Upgrade: Travel Better points out that David Pogue of the New York Times even picked this one up a few days ago (and that’s where this picture came from, though the headband addition was mine). So what’s the answer?
No, it won’t.
Now I’m amazed at how many conflicting opinions there are on this thing, because it seems very basic to me. Let’s say you get that treadmill humming in a really big gym (with no wind around) and the plane has full takeoff power going. Those wheels are racing on the treadmill, but it doesn’t matter what the wheels do here. Aircraft get lift from air passing over the wings, and in this case, there isn’t any.
If there’s no wind in the area and the plane isn’t moving through the air, then there will be no air passing over the wings. It’s that simple. Now if there happens to be a 200 knot headwind, you’re going to get airborne whether your engines are on or not, but I’m assuming that’s not part of the question here.
Ever wondered why airplanes take off on different runways at different times? Well, they always want to take off into the wind. The reason for that is once again that ground speed doesn’t matter – it’s airspeed that does.

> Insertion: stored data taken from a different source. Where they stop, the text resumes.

Formula	Symmetry	Theory	Largest spin magnetic moment in an atom-centered sphere [Bohr magnetons]
Ge3La4Ni	Pmm2, #25	r2SCAN	0.15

AgLaSe2 [Cc]; DFT (r2SCAN); Eg (r2SCAN, no SOC) 1.56 eV
TlCd2SbO6 [R3]; DFT (r2SCAN); Eg (r2SCAN, no SOC) 0.59 eV
2H-SnS2; DFT (r2SCAN); Eg (r2SCAN, no SOC) 1.75 eV [experimental value: band gap 2.25 eV (2H polytype, hexagonal layered, single crystal, 300 K, FTIR optical absorption)]
C2H8AgAsF6N2 [Pnma]; DFT (r2SCAN); Eg (r2SCAN, no SOC) 2.98 eV
TcNa2H9 [P-62m]; DFT (r2SCAN); Eg (r2SCAN, no SOC) 4.90 eV
Ba3PN [P63/mmc]; DFT (r2SCAN); Eg (r2SCAN, no SOC) 1.08 eV
SrB2C2 [I4/mcm]; DFT (r2SCAN); Eg (r2SCAN, no SOC) 0.56 eV
BiCa3Te [Cmce]; DFT (r2SCAN); Eg (r2SCAN, no SOC) 0.36 eV
B-type AlP3O9 [P21/c]; DFT (r2SCAN); Eg (r2SCAN, no SOC) 6.80 eV
TlHP2O6 [P-1]; DFT (r2SCAN); Eg (r2SCAN, no SOC) 4.82 eV
CsNaGe2 [P21/c]; DFT (r2SCAN); Eg (r2SCAN, no SOC) 1.38 eV
ZnP4O11 [P-1]; DFT (r2SCAN); Eg (r2SCAN, no SOC) 5.53 eV
FeMg2SrH8 [P-3m1]; DFT (r2SCAN); Eg (r2SCAN, no SOC) 2.25 eV
CsSr2Br5 [Immm]; DFT (r2SCAN); Eg (r2SCAN, no SOC) 4.61 eV
MgK2Br3F [Immm]; DFT (r2SCAN); Eg (r2SCAN, no SOC) 4.85 eV
LiAgPdF6 [P-31c]; DFT (r2SCAN); Eg (r2SCAN, no SOC) 1.14 eV
FrSeH [I4/m]; DFT (r2SCAN); Eg (r2SCAN, no SOC) 3.35 eV
C22H17P [P21]; DFT (r2SCAN); Eg (r2SCAN, no SOC) 1.97 eV
Na2PdSe2O6 [C2/m]; DFT (r2SCAN); Eg (r2SCAN, no SOC) 1.94 eV
La3BSe6 [Cmc21]; DFT (r2SCAN); Eg (r2SCAN, no SOC) 1.84 eV
Rb2S5 [P212121]; DFT (r2SCAN); Eg (r2SCAN, no SOC) 1.98 eV
BaAgRhF6 [P312]; DFT (r2SCAN); Eg (r2SCAN, no SOC) 2.59 eV
CaTaAsO6 [P-31c]; DFT (r2SCAN); Eg (r2SCAN, no SOC) 3.42 eV
ZnSiAsP [Cc]; DFT (r2SCAN); Eg (r2SCAN, no SOC) 1.42 eV
YKP2Se6 [P212121]; DFT (r2SCAN); Eg (r2SCAN, no SOC) 2.27 eV
C-type Y2O3; DFT (r2SCAN); Eg (r2SCAN, no SOC) 4.67 eV [experimental value: band gap 5.6 eV (approximate value)]
Re3S4Cl [P21/c]; DFT (r2SCAN); Eg (r2SCAN, no SOC) 1.92 eV
RbCsHCl [R3m]; DFT (r2SCAN); Eg (r2SCAN, no SOC) 3.68 eV
CuYFr2Cl6 [Fm-3m]; DFT (r2SCAN); Eg (r2SCAN, no SOC) 2.88 eV
InY2SbO7 [Imma]; DFT (r2SCAN); Eg (r2SCAN, no SOC) 3.08 eV [experimental value: InY2SbO7 (pyrochlore, Fd-3m): optical gap 2.62 eV]
C7H13N3O3 [P21]; DFT (r2SCAN); Eg (r2SCAN, no SOC) 5.11 eV
Bi2GeO5 [Pnma]; DFT (r2SCAN); Eg (r2SCAN, no SOC) 2.87 eV [experimental value: Bi2GeO5 (orthorhombic, Cmc21): optical gap 3.35 eV (powder, nanostructure, from absorption edge near 370 nm, nanosheet microflowers, UV-vis diffuse reflectance)]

{"compound": "cubic scandium trialuminide", "space_group": "No. 221", "system": "γ-line for a rigid shift of 1/2[1-10] on the (111) plane, between atomic planes 2.34 Å apart, under 2% tensile biaxial strain in the plane", "method": "LDA on r2SCAN geometries", "remark": "not checked against measurements", "unstable SFE with both in-plane and out-of-plane relaxation [mJ/m²]": 710}
{"compound": "gas-phase fragmentation of the S(O)H⁻ anion to SH⁻ and atomic oxygen", "method": "ωB97M-V//ωB97X-D3(BJ)", "remark": "not checked against measurements", "dissociation energy at 0 K [eV]": 3.19}
{"compound": "Cl substituting for Co at the coincidence interface of B20 CoSi(001) with N-terminated TiN(111)", "system": "one solute atom per 1.15 nm², matched at 6:15 surface cells, rotated by 0°, TiN strained by 1.5% and -2.4%", "method": "GGA-PBEsol", "remark": "not checked against measurements; an idealized interface, with no sites tried inside the TiN; the interface was relaxed in a higher electronic state; the solute relaxes over 1 Å off that site", "energy of the solute at its most stable segregation site minus that on a substitutional site in bulk CoSi [eV]": -4.03}
{"compound": "electron-impact ion-pair formation from gas-phase TiHCl3 giving TiCl3⁺ and H⁻", "method": "CCSD(T)//ωB97X-D3(BJ)", "remark": "not checked against measurements; some of this molecule's thresholds have a large triples correction", "0 K thermochemical limit for the reaction [eV]": 10.39}
{"compound": "CH3CH(CH3)NC(CH3)N* on Cu(111)", "method": "rev-vdW-DF2", "remark": "this method missed its lab check", "formation energy referenced to gas-phase CH4, NH3 and H2 [eV]": 4.53}
{"compound": "4H-silicon carbide", "system": "interstitial Ti, 4H polytype, charge 0, spin 1, about Cs symmetry, nucleus: Ti with 6 C at 2.13 to 2.36 Å and 6 Si at 2.20 to 2.46 Å, part of the defect and with the most spin", "method": "HSE06", "remark": "the ground state is unsure", "N↑ − N↓ in the atom's Voronoi cell [electrons]": 1.017, "integrated s spin density inside the atomic PAW sphere [electrons]": 0.008, "N_p↑ − N_p↓ in the atom's PAW sphere [electrons]": 0.015, "integrated d spin density inside the atomic PAW sphere [electrons]": 0.977}
{"compound": "TiO2 (anatase, 8 f.u.) with B on 1 of the Ti sites and F on 1 of the O sites", "system": "lowest arrangement found, stress-free, space group P1, the ideal anatase cell's axes a ≤ b, single domain at 0 K and fixed strain", "method": "LDA", "remark": "the same calculation in r2SCAN+rVV10 missed its lab check; the cell is polar, so this may be a frozen ferroelectric's response", "secant permittivity along a between ±1 MV/cm": 42.7, "induced polarization along the a axis at 1 MV/cm for the stiffer field polarity [μC/cm²]": 3.61, "stored energy density at 1 MV/cm along a (stiffer field polarity) [J/cm³]": 1.78, "P_ind at 1 MV/cm along the more polarizable of +a and −a [μC/cm²]": 3.77, "ESD at 1 MV/cm along a (softer bias polarity) [J/cm³]": 1.89}
{"compound": "Ru(0001)/β-Si3N4(0001) CSL heterointerface containing Mo", "system": "one solute atom per 1.58 nm², matched at 25:3 surface cells, rotated by 30°, Si3N4 strained by 2.6% and 2.6%", "method": "RPBE", "remark": "the same calculation in r2SCAN missed its lab check; an idealized interface, with no sites tried inside the Si3N4", "Rice-Wang ΔW_sep per solute, solute retained on the cleaved Ru surface (< 0 embrittling) [eV]": 0.07}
DFT results

Calculations on the Nb_In defect in GaInO₄Zn (R3m, #160) (1 in 4) with WC (remark: doubtful: the moment doesn't fit the electron count, so bands are partly filled on this k-mesh) yield a net spin moment of the cell of 1.313 μB and a largest spin moment on one atom of 1.006 μB.
With r2SCAN, we obtain for the Ag_Pb defect in I₄Na₂Pb (Cmmm, #65) (1 in 4) a net spin moment of the cell of 1 μB and a largest spin moment on one atom of 0.202 μB.
With r2SCAN+rVV10, we obtain for P substituting for O (site 2 of 3) in Sr2SnO4 (P42/ncm) (1 in 16) a net spin moment of the cell of 1 μB and a largest spin moment on one atom of 0.500 μB.
With BEEF-vdW, we obtain for the neutral Ni_Br defect in BrC₂CsN₂Ni (I4/mmm, #139) (28-atom cell) (remark: doubtful: the moment doesn't fit the electron count, so bands are partly filled on this k-mesh) a net spin moment of the cell of 4.556 μB and a largest spin moment on one atom of 1.475 μB.
Calculations on the Ga_Ni defect in Ni₂O₄Si spinel (1 in 16) with PBEsol yield a net spin moment of the cell of 29 μB and a largest spin moment on one atom of 1.555 μB.
Calculations on the Hg_Na defect (6-fold site) in Ge₂Na₂S₆Zn (Cc, #9) (1 in 8) with r2SCAN yield a net spin moment of the cell of 1 μB and a largest spin moment on one atom of 0.321 μB.
Calculations on the N_S defect (site 1 of 3) in BaCaGeS₄ (P2₁/m, #11) (1 in 16) with r2SCAN yield a net spin moment of the cell of 1 μB and a largest spin moment on one atom of 0.639 μB.
Calculations on the S_O defect (3-fold site) in MgNi₄O₈ (R-3m, #166) (1 in 16) with r2SCAN (remark: not the ground state) yield a net spin moment of the cell of 3.999 μB and a largest spin moment on one atom of 1.678 μB.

Computed values

At the r2SCAN meta-GGA level, KRb3Ni2O4 [Amm2] (remark: doubtful: it includes the strain energy of another functional's geometry) shows a Rb2NiO2–K2NiO2 mixing energy (I4/mmm endmembers as reference) of 6.228 meV per atom.
At the r2SCAN meta-GGA level, ordered K1.5Rb0.5NiO2 [Amm2, #38] (remark: doubtful: it includes the strain energy of another functional's geometry) shows a Rb2NiO2–K2NiO2 mixing energy (I4/mmm endmembers as reference) of 7.073 meV per atom.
Ga3 W1 in Pmm2 / MACE-MPA-0 (machine-learned potential) / ΔH_f 0.1 eV/atom
SrAl2S2Se2 in Cccm / DFT-PBEsol / polycrystalline shear wave velocity 2.541 km/s / elastic Debye temperature θ_D 289.1 K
First-principles data

C7 Pb1 Si4 (P6̄) was studied in MACE-MPA-0 (machine-learned potential) (remark: doubtful: it includes the strain energy of another functional's geometry), where its formation energy per atom equals 0.69 eV/atom. Within PBE, Pb2GeSn (P3m1) is found to have a formation energy per atom of 0.27 eV/atom. intermetallic ScTaAg₂Ga₂ (Pmc2₁) was studied in r2SCAN+rVV10 (remark: doubtful: it includes the strain energy of another functional's geometry), where its formation energy per atom equals -0.22 eV/atom. ordered Ga₀.₃₇₅Al₀.₆₂₅N (P3m1) (P3m1 configuration, 38% heteroatomic pairs) was studied in r²SCAN (remark: doubtful: it includes the strain energy of another functional's geometry), where its formation energy per atom equals -1.30 eV/atom. Within PET-OMat-S (machine-learned potential), In₃V₂As₃ (indium vanadium arsenide) (R32) is found to have a formation energy per atom of 0.20 eV/atom. ordered GaTe₀.₂₅Se₀.₃₇₅S₀.₃₇₅ (P3m1) was studied in r2SCAN+rVV10, where its formation energy per atom equals -0.62 eV/atom. Within LDA, Y₃Sc₄GaN₈ (yttrium scandium gallium nitride) (Pmmm) (remark: doubtful: it includes the strain energy of another functional's geometry) is found to have a formation energy per atom of -1.88 eV/atom. ordered Ga₀.₅Al₀.₅N (P3m1) was studied in PET-OMat-S (machine-learned potential), where its formation energy per atom equals -0.99 eV/atom. Ca₂TiSnO₆ (calcium titanium tin oxide) (Amm2) was studied in PBE, where its formation energy per atom equals -2.61 eV/atom. ordered Ge₀.₁₂₅Si₀.₈₇₅ (R3m) was studied in r²SCAN, where its formation energy per atom equals 0.00 eV/atom. Within PBE, YSc4N5 (R-3m) (remark: doubtful: it includes the strain energy of another functional's geometry) is found to have a formation energy per atom of -1.86 eV/atom. Within MS2, Ti₄TaC₅ (titanium tantalum carbide) (I4/mmm) (remark: doubtful: it includes the strain energy of another functional's geometry) is found to have a formation energy per atom of -0.88 eV/atom. Within PET-MAD-S 1.6 (machine-learned potential), Mg₂ZnN₂ (magnesium zinc nitride) (I4/mmm) is found to have a formation energy per atom of -0.66 eV/atom. Within r²SCAN, TiNiSi₄ (titanium nickel silicide) (R3̄m) (remark: doubtful: it includes the strain energy of another functional's geometry) is found to have a formation energy per atom of -0.34 eV/atom. Within optB86b-vdW, NbWS₄ (niobium tungsten sulfide) (P6̄m2) is found to have a formation energy per atom of -1.07 eV/atom. Within SevenNet-0 (machine-learned potential), ordered Cd₀.₂₅Hg₀.₇₅S₀.₅Te₀.₅ (Cmm2) is found to have a formation energy per atom of -0.23 eV/atom.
KW₄O₁₂ (Im3̄m)
functional: DFT-r2SCAN
magnetic moment: 0.00 μB/atom

Li₆LaAs₃ (P6₃mc)
functional: DFT-r2SCAN
volume: 18.5 Å³/atom

AuZn (P31m)
functional: DFT-r2SCAN
density: 13.92 g/cm³
energy above competing phases: 7 meV/atom
cohesive energy: 2.67 eV/atom
states at Fermi level: 0.17 per eV per atom

Co₂GeSi (P2₁)
functional: DFT-r2SCAN
bulk modulus: 209 GPa

LaCu₅Si (Cm), nonmagnetic calculation
functional: DFT-r2SCAN
density: 7.36 g/cm³
cohesive energy: 4.27 eV/atom
states at Fermi level: 0.339 per eV per atom

Hf₂Ti₂Pd (I4/mmm)
functional: DFT-r2SCAN
largest atomic moment: 0.95 μB
magnetisation: 0.00 T
size of the spin polarisation at Fermi level: 0.00 %
lead of parallel spins over the best other order: -18 meV per magnetic atom

PdAl₂O₄ (palladium aluminate) (P2₁/c)
functional: DFT-r2SCAN
formation energy: -2.47 eV/atom

cubic lead zirconate
functional: DFT-r2SCAN
shear modulus: 85 GPa
Young's modulus: 219 GPa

For simplicity’s sake, let’s say you need 100 knots of airspeed to get off the ground (meaning the air is moving over your wings at 100 knots). If the wind is blowing 10 knots down the runway and you take off into it, you only need to be going 90 knots on the ground, because 90 knots plus the 10 knots that the air is already moving will get you where to need to be.
Conversely if you took off the other way, you would need to be going 110 knots because you’ve already got 10 knots at your back. Only when you get to 110 knots on the ground would you have 100 knots of airspeed.
On that treadmill, air is not moving over the wing at all so it’s not taking off.